Ten years later, Florsheim commissioned her son-in-law, the architect Bertrand Goldberg (who designed the revolutionary Marina City – the corncob-like mixed residential, commercial, nautical towers across from the Loop on the Chicago River to join the two buildings at their second floors.
http://www.aviewoncities.com/chicago/marinacity.htm
In an architectural master-stoke, Goldberg created the famed "Galley Kitchen to link the Main House with the Coach House. The Galley Kitchen is black-laminate, fiberglass, and stainless-steel, meant to mimic the sleek lines of the era's streamlined railroad cars. The Coach House was used at Ms. Florsheim's design studio and as the site of some of Chicago's most lavish and flamboyant parties, replete with the leading artists, writers and musicians of the day.
In 1998, the Goldberg family sold the house to Robert Fitzpatrick, chosen that year to lead the Museum of Contemporary Art. Fitzpatrick recalls he had heard that a potential buyer wanted to gut the house's kitchen, so he hastily bought the place to prevent its desecration. Wanting to downsize, Fitzpatrick and his wife, Sylvie, sold the house in May 2006 to the current owner.
Born in 1938, by Andrew Rebori...Chicago architect Andrew Rebori designed this striking modern-art style building in 1938. Rounded glass blocks and horizontal lines define the exterior. Rebori built two houses on the lot and left an open courtyard to increase the sense of light and space.
Commissioned by his mother-in-law, artist Lillian Florsheim, this project was a connection between a pair of small townhouses built on a narrow lot designed by architect Andrew Rebori in 1938. With his bridge kitchen, Goldberg united the two houses built around a small courtyard. The kitchen measured only 35' by 8.5' and was inspired by Goldberg's research into railway galley kitchens. It was suspended from two I beams, spanning the courtyard. Metal rods (in tension) held up the floor and a fiberglass screen wall enclosed the structure.

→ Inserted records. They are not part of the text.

Relaxed structures: Pb3Se2Te

The Se and Te atoms of Pb3Se2Te were arranged in different patterns on the sites that they share. All patterns used one cell of 12 atoms with 6 of these sites, and the atoms and the lattice relaxed.

Pb3Se2Te (C2/c), relaxed in LDA (CP2K):
{"group": "C2/c", "cell": {"a": 7.487, "b": 13.018, "c": 7.503, "beta": 109.55}, "sites": [["Pb", "4d", 0.25, 0.25, 0.5], ["Pb", "8f", 0.2333, 0.089, 0.9986], ["Se", "4e", 0, 0.085, 0.25], ["Se", "4e", 0, 0.2566, 0.75], ["Te", "4e", 0, 0.4223, 0.25]]}

Pb3Se2Te (C2/m), Immm order, relaxed in r2SCAN (VASP):
{"group": "C2/m", "cell": {"a": 7.73, "b": 13.355, "c": 4.449, "beta": 125.13}, "sites": [["Pb", "2b", 0, 0.5, 0], ["Pb", "4g", 0, 0.1768, 0], ["Se", "4h", 0, 0.3362, 0.5], ["Te", "2c", 0, 0, 0.5]]}

Pb3Se2Te (C2/m), Immm order, relaxed in LDA (CP2K):
{"group": "C2/m", "cell": {"a": 7.512, "b": 12.977, "c": 4.326, "beta": 125.13}, "sites": [["Pb", "2a", 0, 0, 0], ["Pb", "4g", 0, 0.323, 0], ["Se", "4h", 0, 0.1632, 0.5], ["Te", "2d", 0, 0.5, 0.5]]}

Pb3Se2Te (C2/m), C2/m order, relaxed in r2SCAN (VASP):
{"group": "C2/m", "cell": {"a": 7.713, "b": 13.372, "c": 7.714, "beta": 109.54}, "sites": [["Pb", "4i", 0.2358, 0.5, 0.742], ["Pb", "8j", 0.249, 0.3383, 0.2618], ["Se", "2b", 0, 0.5, 0], ["Se", "2c", 0, 0, 0.5], ["Se", "4h", 0, 0.3284, 0.5], ["Te", "4g", 0, 0.1656, 0]]}

Pb3Se2Te (C2/m), C2/m order, relaxed in PBEsol (GPAW):
{"group": "C2/m", "cell": {"a": 7.6, "b": 13.179, "c": 7.602, "beta": 109.56}, "sites": [["Pb", "4i", 0.2354, 0.5, 0.7397], ["Pb", "8j", 0.2485, 0.3383, 0.261], ["Se", "2b", 0, 0.5, 0], ["Se", "2c", 0, 0, 0.5], ["Se", "4h", 0, 0.3278, 0.5], ["Te", "4g", 0, 0.1653, 0]]}

Pb3Se2Te (C2/m), C2/m order, relaxed in LDA (CP2K):
{"group": "C2/m", "cell": {"a": 7.496, "b": 13.001, "c": 7.499, "beta": 109.56}, "sites": [["Pb", "4i", 0.2351, 0.5, 0.2395], ["Pb", "8j", 0.2484, 0.3385, 0.7614], ["Se", "2a", 0, 0, 0], ["Se", "2d", 0, 0.5, 0.5], ["Se", "4g", 0, 0.3276, 0], ["Te", "4h", 0, 0.1653, 0.5]]}

Relaxed structures: Ge4S2SeTe

Sheets with different numbers of (001) layers were taken from layered Ge4S2SeTe, stacked as in the bulk. Indices refer to the conventional cell of the ordered crystal (Cm). Each sheet stands free in vacuum, and its atoms and in-plane lattice relaxed.

A sheet of Ge4S2SeTe (Cm), 1 layer, relaxed in rev-vdW-DF2 (Quantum ESPRESSO):
16
Lattice="5.9098 0.0138 0 -0.8181 5.8529 0 0 0 21.2846" pbc="T T F"
Ge 2.115 3.307 6.633
Ge 5.538 0.336 6.817
Se 2.941 0.063 6.881
Se 5.443 2.946 6.881
S -0.79 5.829 9.187
Te 2.462 3.007 9.311
Ge 2.475 0.235 9.4
Ge 5.208 3.384 9.4
Ge 4.6 1.151 12.134
Ge 1.245 4.063 12.186
S 1.149 1.518 12.368
S 3.751 4.516 12.368
S 4.056 1.623 14.484
Ge 1.623 1.348 14.713
Ge 3.985 4.07 14.713
Te 0.849 4.406 14.9

A sheet of Ge4S2SeTe (Cm), 2 layers, relaxed in rev-vdW-DF2 (Quantum ESPRESSO):
32
Lattice="5.9117 0.0032 0 -0.8289 5.8533 0 0 0 32.2131" pbc="T T F"
Ge 2.147 3.27 6.592
Ge 5.565 0.304 6.81
Se 2.972 0.017 6.887
Se 5.484 2.912 6.887
S -0.776 5.807 9.184
Te 2.5 2.965 9.276
Ge 2.498 0.198 9.414
Ge 5.238 3.356 9.414
Ge 1.251 4.049 12.047
Ge 4.594 1.147 12.153
S 1.131 1.533 12.405
S 3.724 4.521 12.405
S 4.043 1.625 14.519
Te 0.808 4.433 14.73
Ge 1.611 1.353 14.788
Ge 3.97 4.071 14.788
Ge 5.341 0.499 17.462
Ge 2.048 3.356 17.736
Se 2.789 0.115 17.88
Se 5.362 3.079 17.88
S 2.452 3.006 20.139
Te 5.726 0.165 20.168
Ge 2.543 0.567 20.42
Ge 4.88 3.259 20.42
Ge 4.507 1.222 23.096
Ge 1.124 4.158 23.051
S 1.097 1.668 23.285
S 3.586 4.536 23.285
S 0.578 4.632 25.408
Ge 1.331 1.223 25.632
Ge 4.059 4.366 25.632
Te 4.104 1.572 25.816

Relaxed surfaces of C3Nb4Bi2 (P-3m1)

Miller indices refer to the conventional cell with roughly a = 3.2 Å, c = 15.2 Å. A slab's termination, or an adsorbate's site, needn't be the most stable one. Unless it was free, the lattice is the bulk crystal's, which may come from another functional.

A (0001) slab (2 Bi, 3 C and 4 Nb atoms), relaxed in r2SCAN:
9
Lattice="3.2275 0 0 -1.6137 2.7951 0 0 0 27.2403" pbc="T T F"
Bi 1.614 0.932 7.407
Nb 0 0 9.902
C 0 1.863 11.033
Nb 1.614 0.932 12.304
C 0 0 13.62
Nb 0 1.863 14.937
C 1.614 0.932 16.208
Nb 0 0 17.338
Bi 0 1.863 19.833

Relaxed structures: Co3NiSi8

In Co3NiSi8, every Co atom was replaced by Ru or Pd. Each began in the structure of Co3NiSi8, and the atoms and the lattice relaxed within its symmetry.

Ru3NiSi8 (Cmmm), unstable to distortion according to a learned potential, relaxed in LDA (VASP):
{"group": "Cmmm", "cell": {"a": 7.876, "b": 11.243, "c": 3.843}, "sites": [["Ni", "2a", 0, 0, 0], ["Ru", "2b", 0, 0.5, 0], ["Ru", "4f", 0.25, 0.25, 0.5], ["Si", "4j", 0, 0.1197, 0.5], ["Si", "4j", 0, 0.3718, 0.5], ["Si", "8p", 0.2407, 0.1177, 0]]}

Pd3NiSi8 (Cmmm), held on the lattice of Co3NiSi8, relaxed in LDA (VASP):
{"group": "Cmmm", "cell": {"a": 7.501, "b": 10.591, "c": 3.738}, "sites": [["Ni", "2a", 0, 0, 0], ["Pd", "2b", 0, 0.5, 0], ["Pd", "4f", 0.25, 0.25, 0.5], ["Si", "4j", 0, 0.1163, 0.5], ["Si", "4j", 0, 0.3746, 0.5], ["Si", "8p", 0.2389, 0.1201, 0]]}
Relaxed structures: FePt3Pd12

Hydrostatic pressure was applied to FePt3Pd12. The atoms and the lattice relaxed at each pressure.

FePt3Pd12 (P4/mmm), at 2.5 GPa, spin-polarized, relaxed in PBEsol (VASP):
{"group": "P4/mmm", "cell": {"a": 3.852, "c": 15.429}, "sites": [["Fe", "1a", 0, 0, 0], ["Pd", "1c", 0.5, 0.5, 0], ["Pd", "1d", 0.5, 0.5, 0.5], ["Pd", "2h", 0.5, 0.5, 0.2463], ["Pd", "4i", 0, 0.5, 0.1197], ["Pd", "4i", 0, 0.5, 0.3741], ["Pt", "1b", 0, 0, 0.5], ["Pt", "2g", 0, 0, 0.2488]]}

FePt3Pd12 (P4/mmm), at 5 GPa, spin-polarized, relaxed in PBEsol (VASP):
{"group": "P4/mmm", "cell": {"a": 3.839, "c": 15.375}, "sites": [["Fe", "1a", 0, 0, 0], ["Pd", "1c", 0.5, 0.5, 0], ["Pd", "1d", 0.5, 0.5, 0.5], ["Pd", "2h", 0.5, 0.5, 0.2462], ["Pd", "4i", 0, 0.5, 0.1197], ["Pd", "4i", 0, 0.5, 0.3741], ["Pt", "1b", 0, 0, 0.5], ["Pt", "2g", 0, 0, 0.2486]]}

FePt3Pd12 (P4/mmm), at 10 GPa, spin-polarized, relaxed in PBEsol (VASP):
{"group": "P4/mmm", "cell": {"a": 3.815, "c": 15.269}, "sites": [["Fe", "1a", 0, 0, 0], ["Pd", "1c", 0.5, 0.5, 0], ["Pd", "1d", 0.5, 0.5, 0.5], ["Pd", "2h", 0.5, 0.5, 0.2462], ["Pd", "4i", 0, 0.5, 0.1196], ["Pd", "4i", 0, 0.5, 0.374], ["Pt", "1b", 0, 0, 0.5], ["Pt", "2g", 0, 0, 0.2485]]}

Relaxed structures: Zn3SSe2

One point defect at a time was put into Zn3SSe2: Zn vacancy (next to 1 S and 3 Se); S-on-Se antisite (site 1 of 2). The perfect cell has 24 atoms. Its lattice was held, and the atoms relaxed.

A neutral Zn vacancy (next to 1 S and 3 Se) in Zn3SSe2 (P3m1), 24-atom cell, spin-polarized, relaxed in PBEsol (GPAW):
{"group": "P3m1", "cell": {"a": 7.831, "c": 9.603}, "sites": [["S", "1a", 0, 0, 0.7565], ["S", "3d", 0.0004, 0.5002, 0.7499], ["Se", "1b", "1/3", "2/3", 0.0794], ["Se", "1c", "2/3", "1/3", 0.4192], ["Se", "3d", 0.1659, 0.3318, 0.4227], ["Se", "3d", 0.3141, 0.1571, 0.0751], ["Zn", "1b", "1/3", "2/3", 0.3333], ["Zn", "1c", "2/3", "1/3", 0.6772], ["Zn", "3d", 0.162, 0.324, 0.6813], ["Zn", "3d", 0.3327, 0.1664, 0.3253], ["Zn", "3d", 0.5041, 0.0082, 0.9937]]}

A neutral S-on-Se antisite (site 1 of 2) in Zn3SSe2 (P3m1), 24-atom cell, relaxed in PBEsol (GPAW):
{"group": "P3m1", "cell": {"a": 7.831, "c": 9.603}, "sites": [["S", "1a", 0, 0, 0.0782], ["S", "1c", "2/3", "1/3", 0.747], ["S", "3d", 0.1658, 0.3316, 0.7513], ["Se", "1b", "1/3", "2/3", 0.4245], ["Se", "3d", 0.0006, 0.5003, 0.0797], ["Se", "3d", 0.3304, 0.1652, 0.4198], ["Zn", "1a", 0, 0, 0.3219], ["Zn", "1b", "1/3", "2/3", 0.68], ["Zn", "1c", "2/3", "1/3", 0.9898], ["Zn", "3d", 0.1619, 0.3238, 0.9938], ["Zn", "3d", 0.332, 0.166, 0.6749], ["Zn", "3d", 0.5, 0, 0.3334]]}
Relaxed structures: Cu9Ga4 with Bi on 3 of 16 Ga sites

The cell and atoms relaxed within their starting symmetry. The learned potential PET-MAD chose the sites of any additives.

The crystal (Bi3Cu36Ga13), relaxed in r2SCAN:
{"group": "R3m", "cell": {"a": 12.414, "c": 15.559}, "sites": [["Bi", "9b", 0.1866, 0.0933, 0.2802], ["Cu", "3a", 0, 0, 0.1398], ["Cu", "3a", 0, 0, 0.4152], ["Cu", "3a", 0, 0, 0.6808], ["Cu", "9b", 0.0688, 0.1377, 0.5473], ["Cu", "9b", 0.0917, 0.5458, 0.068], ["Cu", "9b", 0.0986, 0.5493, 0.8369], ["Cu", "9b", 0.1035, 0.5517, 0.5323], ["Cu", "9b", 0.1992, 0.0996, 0.7768], ["Cu", "9b", 0.2073, 0.4145, 0.2877], ["Cu", "9b", 0.2153, 0.4306, 0.7713], ["Cu", "9b", 0.2185, 0.4369, 0.6045], ["Cu", "9b", 0.221, 0.1105, 0.4536], ["Cu", "18c", 0.0088, 0.323, 0.0248], ["Ga", "3a", 0, 0, 0.8658], ["Ga", "9b", 0.0813, 0.1627, 0.0216], ["Ga", "9b", 0.1089, 0.5545, 0.3618], ["Ga", "18c", 0.016, 0.3697, 0.1872]]}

The novel kitchen was featured in number of publications. a Chicago Tribune Magazine article literally described it in glowing terms, "with its luminous plastic wall, the second floor kitchen, seen from the courtyard at night resembles a giant ribbed Chinese lantern." Home and Garden wrote: "One of the most adventurous kitchen designs ever shown in H&G is no research project but the practical answer to a specific building problem. Bertrand Goldberg Associates undertook the challenging task of designing a kitchen that could serve second-floor living and dining areas in two houses separated by a courtyard: the courtyard was to be left exactly the way it was. Their answer was a ‘bridge kitchen,' 35' long and 8½ feet wide, suspended by steel beams above the yard. A curved wall of rigid opaque plastic panels takes the place of windows, adds a pleasing architectural form. Inside, equipment is finished in black, white, or stainless steel lines the walls. The counters of black metal match the cabinets whose contents are identified on plastic handles. Between countertops and wall cabinets are compartments for bulky appliances (they call them ‘garages') with push-up metal doors. The dramatic color scheme has a purpose. The highly reflective qualities of the metal, the black vinyl floor and stainless steel ceiling, make the narrow kitchen look larger."